• [Exercise]: The required result is a copy of each line below in which "mass" appears.

++++ Supplied data ++++

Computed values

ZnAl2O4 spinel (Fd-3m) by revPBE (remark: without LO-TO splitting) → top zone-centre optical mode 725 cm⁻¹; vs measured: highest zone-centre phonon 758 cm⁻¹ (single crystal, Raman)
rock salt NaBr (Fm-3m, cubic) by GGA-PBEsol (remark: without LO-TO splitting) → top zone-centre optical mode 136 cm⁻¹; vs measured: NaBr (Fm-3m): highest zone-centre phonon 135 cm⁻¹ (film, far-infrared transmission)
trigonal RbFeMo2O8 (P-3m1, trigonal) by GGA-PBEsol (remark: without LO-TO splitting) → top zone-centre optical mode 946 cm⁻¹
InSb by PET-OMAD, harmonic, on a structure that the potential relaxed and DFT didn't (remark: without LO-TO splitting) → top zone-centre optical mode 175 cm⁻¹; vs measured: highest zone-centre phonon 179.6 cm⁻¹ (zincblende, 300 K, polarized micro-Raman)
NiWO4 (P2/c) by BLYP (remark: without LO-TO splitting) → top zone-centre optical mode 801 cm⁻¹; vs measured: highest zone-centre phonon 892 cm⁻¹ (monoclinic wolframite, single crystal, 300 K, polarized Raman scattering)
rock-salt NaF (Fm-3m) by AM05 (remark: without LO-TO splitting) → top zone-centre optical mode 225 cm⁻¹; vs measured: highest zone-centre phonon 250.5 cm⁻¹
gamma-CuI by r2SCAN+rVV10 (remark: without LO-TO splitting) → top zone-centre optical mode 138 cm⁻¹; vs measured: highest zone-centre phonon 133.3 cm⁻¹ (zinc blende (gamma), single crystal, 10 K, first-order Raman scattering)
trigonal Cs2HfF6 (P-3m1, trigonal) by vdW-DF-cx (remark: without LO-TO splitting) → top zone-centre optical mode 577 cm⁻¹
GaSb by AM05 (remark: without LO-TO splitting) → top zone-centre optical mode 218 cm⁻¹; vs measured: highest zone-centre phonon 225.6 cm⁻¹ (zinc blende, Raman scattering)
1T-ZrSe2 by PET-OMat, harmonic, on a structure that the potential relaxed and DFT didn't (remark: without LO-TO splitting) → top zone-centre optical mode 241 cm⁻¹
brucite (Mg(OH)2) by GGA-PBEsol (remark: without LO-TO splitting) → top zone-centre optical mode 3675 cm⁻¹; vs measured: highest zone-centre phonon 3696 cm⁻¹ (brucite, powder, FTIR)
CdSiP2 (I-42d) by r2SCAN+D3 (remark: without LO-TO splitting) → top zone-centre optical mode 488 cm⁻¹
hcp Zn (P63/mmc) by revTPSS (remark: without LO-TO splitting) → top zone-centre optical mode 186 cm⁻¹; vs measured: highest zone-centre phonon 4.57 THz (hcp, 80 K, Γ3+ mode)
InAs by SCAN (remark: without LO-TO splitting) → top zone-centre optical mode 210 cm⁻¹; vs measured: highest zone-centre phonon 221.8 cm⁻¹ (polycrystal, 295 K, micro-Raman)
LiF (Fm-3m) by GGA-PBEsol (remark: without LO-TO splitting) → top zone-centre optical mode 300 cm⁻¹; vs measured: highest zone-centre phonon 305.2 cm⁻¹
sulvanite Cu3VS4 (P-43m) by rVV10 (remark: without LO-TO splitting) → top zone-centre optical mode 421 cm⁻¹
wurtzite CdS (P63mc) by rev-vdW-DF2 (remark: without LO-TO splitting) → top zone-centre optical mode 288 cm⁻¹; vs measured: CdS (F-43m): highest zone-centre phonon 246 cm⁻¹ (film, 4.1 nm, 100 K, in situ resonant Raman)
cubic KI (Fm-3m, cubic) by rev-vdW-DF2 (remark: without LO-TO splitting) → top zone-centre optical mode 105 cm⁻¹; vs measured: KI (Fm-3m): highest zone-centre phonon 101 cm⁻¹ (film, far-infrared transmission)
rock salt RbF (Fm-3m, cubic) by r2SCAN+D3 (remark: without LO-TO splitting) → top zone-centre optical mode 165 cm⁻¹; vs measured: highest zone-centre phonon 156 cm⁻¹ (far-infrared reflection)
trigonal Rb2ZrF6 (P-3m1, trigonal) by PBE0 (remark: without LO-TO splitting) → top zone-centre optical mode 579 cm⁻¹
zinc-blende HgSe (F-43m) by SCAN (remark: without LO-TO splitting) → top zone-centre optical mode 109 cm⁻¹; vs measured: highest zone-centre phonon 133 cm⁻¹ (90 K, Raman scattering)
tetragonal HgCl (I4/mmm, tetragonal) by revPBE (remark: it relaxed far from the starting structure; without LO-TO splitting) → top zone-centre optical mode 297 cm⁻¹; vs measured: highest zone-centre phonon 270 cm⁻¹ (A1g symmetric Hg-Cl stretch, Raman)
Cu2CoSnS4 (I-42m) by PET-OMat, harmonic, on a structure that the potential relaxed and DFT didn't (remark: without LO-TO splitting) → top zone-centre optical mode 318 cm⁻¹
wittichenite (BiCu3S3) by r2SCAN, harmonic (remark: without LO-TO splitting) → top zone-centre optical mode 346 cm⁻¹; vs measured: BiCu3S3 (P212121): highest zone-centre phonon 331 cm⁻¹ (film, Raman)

++++
++++ Supplied data ++++

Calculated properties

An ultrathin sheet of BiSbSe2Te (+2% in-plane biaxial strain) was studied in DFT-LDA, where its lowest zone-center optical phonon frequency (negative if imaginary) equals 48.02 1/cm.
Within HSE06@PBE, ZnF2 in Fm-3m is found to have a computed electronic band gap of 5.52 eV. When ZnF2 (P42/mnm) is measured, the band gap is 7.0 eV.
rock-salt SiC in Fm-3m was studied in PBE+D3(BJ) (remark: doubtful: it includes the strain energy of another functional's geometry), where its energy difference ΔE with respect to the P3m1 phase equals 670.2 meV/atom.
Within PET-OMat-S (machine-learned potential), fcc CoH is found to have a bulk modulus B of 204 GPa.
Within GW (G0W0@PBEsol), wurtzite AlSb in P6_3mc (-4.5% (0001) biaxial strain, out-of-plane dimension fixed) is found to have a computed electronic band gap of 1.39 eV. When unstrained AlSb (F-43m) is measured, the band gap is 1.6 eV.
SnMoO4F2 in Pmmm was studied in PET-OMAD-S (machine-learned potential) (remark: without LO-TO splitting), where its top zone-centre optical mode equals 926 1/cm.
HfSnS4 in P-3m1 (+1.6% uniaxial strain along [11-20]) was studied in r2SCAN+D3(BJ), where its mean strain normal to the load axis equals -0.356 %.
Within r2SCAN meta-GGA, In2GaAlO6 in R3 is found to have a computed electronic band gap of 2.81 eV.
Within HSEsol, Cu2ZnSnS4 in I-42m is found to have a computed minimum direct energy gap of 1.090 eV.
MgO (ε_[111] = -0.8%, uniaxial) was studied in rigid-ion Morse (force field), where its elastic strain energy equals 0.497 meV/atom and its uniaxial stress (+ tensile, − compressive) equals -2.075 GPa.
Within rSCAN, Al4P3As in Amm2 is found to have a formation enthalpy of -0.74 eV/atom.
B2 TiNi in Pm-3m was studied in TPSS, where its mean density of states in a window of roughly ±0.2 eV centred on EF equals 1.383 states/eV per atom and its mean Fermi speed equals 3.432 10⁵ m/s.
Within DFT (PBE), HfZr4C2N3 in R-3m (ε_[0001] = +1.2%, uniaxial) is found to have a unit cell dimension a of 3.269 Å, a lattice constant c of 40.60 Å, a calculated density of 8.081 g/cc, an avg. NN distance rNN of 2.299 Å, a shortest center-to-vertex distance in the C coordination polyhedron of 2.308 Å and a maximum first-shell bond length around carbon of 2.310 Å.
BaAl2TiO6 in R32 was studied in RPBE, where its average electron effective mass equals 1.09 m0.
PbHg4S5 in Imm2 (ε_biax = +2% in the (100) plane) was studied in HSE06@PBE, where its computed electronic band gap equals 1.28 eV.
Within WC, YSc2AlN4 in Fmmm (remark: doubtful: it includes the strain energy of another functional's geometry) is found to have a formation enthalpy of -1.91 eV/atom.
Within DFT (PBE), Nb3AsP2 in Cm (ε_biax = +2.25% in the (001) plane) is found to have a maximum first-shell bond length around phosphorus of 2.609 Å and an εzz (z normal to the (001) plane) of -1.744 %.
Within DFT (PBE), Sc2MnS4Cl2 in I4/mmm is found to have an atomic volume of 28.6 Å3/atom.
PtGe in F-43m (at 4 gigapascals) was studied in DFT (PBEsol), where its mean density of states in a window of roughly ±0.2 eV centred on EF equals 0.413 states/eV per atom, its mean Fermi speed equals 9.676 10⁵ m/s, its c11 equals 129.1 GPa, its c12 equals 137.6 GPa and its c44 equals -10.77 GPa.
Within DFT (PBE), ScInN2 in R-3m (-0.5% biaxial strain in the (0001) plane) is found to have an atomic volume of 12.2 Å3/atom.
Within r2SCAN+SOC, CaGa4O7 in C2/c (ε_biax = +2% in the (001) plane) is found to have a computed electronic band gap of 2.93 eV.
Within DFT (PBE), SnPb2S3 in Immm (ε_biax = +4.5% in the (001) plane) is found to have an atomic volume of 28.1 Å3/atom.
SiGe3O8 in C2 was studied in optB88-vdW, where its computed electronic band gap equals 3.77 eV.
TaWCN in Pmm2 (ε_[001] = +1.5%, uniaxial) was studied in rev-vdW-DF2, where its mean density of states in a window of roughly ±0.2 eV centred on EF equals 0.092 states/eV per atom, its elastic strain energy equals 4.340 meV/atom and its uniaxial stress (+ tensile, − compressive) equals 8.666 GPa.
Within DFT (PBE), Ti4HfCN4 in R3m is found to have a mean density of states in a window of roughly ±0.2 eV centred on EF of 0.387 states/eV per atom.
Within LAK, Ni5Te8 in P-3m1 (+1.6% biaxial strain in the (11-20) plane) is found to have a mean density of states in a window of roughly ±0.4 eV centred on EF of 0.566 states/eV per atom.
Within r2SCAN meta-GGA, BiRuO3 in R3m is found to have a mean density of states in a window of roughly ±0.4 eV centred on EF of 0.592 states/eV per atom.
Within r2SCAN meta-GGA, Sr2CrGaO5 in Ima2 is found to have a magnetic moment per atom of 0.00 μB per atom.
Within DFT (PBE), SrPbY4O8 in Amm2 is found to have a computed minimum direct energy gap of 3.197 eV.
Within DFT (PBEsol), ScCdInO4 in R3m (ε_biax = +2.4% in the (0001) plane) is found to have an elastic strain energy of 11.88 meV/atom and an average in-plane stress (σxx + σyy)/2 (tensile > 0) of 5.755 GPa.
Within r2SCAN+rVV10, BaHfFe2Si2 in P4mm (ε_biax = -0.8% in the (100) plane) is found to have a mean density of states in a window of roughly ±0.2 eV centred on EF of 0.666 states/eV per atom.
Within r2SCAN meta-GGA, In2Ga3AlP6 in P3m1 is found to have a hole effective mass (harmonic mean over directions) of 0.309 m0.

++++
++++ Supplied data ++++

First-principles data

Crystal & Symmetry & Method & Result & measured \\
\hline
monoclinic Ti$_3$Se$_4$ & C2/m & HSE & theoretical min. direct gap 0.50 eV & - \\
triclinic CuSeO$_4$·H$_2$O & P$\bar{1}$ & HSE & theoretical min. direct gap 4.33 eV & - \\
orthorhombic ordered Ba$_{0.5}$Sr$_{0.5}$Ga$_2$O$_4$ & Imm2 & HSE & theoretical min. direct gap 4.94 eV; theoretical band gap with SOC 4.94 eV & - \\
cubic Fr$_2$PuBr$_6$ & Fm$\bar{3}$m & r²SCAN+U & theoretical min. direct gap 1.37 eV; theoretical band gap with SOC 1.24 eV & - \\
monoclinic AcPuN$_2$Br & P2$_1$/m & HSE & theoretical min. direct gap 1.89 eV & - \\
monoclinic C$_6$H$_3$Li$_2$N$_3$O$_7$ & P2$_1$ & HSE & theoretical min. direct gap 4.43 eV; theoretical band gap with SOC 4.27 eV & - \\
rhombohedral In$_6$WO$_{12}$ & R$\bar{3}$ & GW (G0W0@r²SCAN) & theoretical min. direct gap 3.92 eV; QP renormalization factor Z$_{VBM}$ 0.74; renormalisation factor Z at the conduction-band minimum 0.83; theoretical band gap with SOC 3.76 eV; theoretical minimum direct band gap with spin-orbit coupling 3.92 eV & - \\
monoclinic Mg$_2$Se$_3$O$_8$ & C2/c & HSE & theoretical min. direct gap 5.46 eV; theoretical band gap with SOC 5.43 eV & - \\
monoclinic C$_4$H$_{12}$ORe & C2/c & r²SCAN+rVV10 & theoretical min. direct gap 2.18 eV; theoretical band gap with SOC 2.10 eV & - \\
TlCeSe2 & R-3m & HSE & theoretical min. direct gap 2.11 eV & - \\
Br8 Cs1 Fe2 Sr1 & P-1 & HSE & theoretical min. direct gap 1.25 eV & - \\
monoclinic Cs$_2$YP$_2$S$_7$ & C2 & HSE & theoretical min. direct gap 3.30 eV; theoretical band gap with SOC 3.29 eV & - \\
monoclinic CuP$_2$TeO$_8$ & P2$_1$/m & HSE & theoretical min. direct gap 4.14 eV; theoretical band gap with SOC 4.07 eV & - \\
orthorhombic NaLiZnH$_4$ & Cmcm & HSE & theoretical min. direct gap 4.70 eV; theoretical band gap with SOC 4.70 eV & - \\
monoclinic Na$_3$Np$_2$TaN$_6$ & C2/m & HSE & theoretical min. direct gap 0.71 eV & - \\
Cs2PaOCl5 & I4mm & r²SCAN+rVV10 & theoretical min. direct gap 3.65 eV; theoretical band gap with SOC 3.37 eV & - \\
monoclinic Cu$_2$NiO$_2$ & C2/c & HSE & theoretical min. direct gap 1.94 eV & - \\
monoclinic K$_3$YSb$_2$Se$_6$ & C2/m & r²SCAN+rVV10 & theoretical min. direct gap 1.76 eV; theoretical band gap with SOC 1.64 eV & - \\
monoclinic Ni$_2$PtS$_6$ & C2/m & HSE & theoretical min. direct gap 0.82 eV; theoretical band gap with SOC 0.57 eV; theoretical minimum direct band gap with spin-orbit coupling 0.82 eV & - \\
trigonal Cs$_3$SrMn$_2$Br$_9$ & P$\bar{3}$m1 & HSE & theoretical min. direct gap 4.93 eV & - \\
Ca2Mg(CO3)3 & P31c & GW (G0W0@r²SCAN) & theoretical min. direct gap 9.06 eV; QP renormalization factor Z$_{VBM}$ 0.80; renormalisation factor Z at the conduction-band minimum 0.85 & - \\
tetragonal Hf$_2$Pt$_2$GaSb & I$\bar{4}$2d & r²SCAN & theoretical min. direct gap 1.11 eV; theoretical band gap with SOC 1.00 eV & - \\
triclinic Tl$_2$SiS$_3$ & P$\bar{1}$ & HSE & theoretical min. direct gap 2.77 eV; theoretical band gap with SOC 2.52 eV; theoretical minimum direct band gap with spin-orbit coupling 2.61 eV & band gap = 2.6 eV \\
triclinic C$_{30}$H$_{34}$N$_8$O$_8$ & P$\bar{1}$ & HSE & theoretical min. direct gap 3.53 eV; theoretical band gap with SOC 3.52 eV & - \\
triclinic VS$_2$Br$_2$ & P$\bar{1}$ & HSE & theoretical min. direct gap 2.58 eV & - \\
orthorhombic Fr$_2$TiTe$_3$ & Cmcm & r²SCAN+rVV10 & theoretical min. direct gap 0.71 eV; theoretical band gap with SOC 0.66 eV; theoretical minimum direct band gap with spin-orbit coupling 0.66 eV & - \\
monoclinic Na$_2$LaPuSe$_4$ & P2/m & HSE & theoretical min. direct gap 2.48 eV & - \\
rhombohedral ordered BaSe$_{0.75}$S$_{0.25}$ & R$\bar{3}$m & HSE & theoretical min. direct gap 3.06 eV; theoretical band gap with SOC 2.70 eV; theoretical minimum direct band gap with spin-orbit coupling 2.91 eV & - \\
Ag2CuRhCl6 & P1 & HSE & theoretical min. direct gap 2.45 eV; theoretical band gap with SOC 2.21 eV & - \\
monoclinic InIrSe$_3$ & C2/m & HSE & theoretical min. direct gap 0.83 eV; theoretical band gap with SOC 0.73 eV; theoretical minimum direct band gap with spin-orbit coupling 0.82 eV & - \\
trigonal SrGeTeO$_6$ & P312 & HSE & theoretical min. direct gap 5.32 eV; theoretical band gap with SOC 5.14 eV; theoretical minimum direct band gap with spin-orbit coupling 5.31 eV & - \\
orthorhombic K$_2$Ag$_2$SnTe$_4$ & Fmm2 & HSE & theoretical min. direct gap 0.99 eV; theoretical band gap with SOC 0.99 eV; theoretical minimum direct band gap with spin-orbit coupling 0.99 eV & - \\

++++

• [Task result]:
BaAl2TiO6 in R32 was studied in RPBE, where its average electron effective mass equals 1.09 m0.
Within r2SCAN meta-GGA, In2Ga3AlP6 in P3m1 is found to have a hole effective mass (harmonic mean over directions) of 0.309 m0.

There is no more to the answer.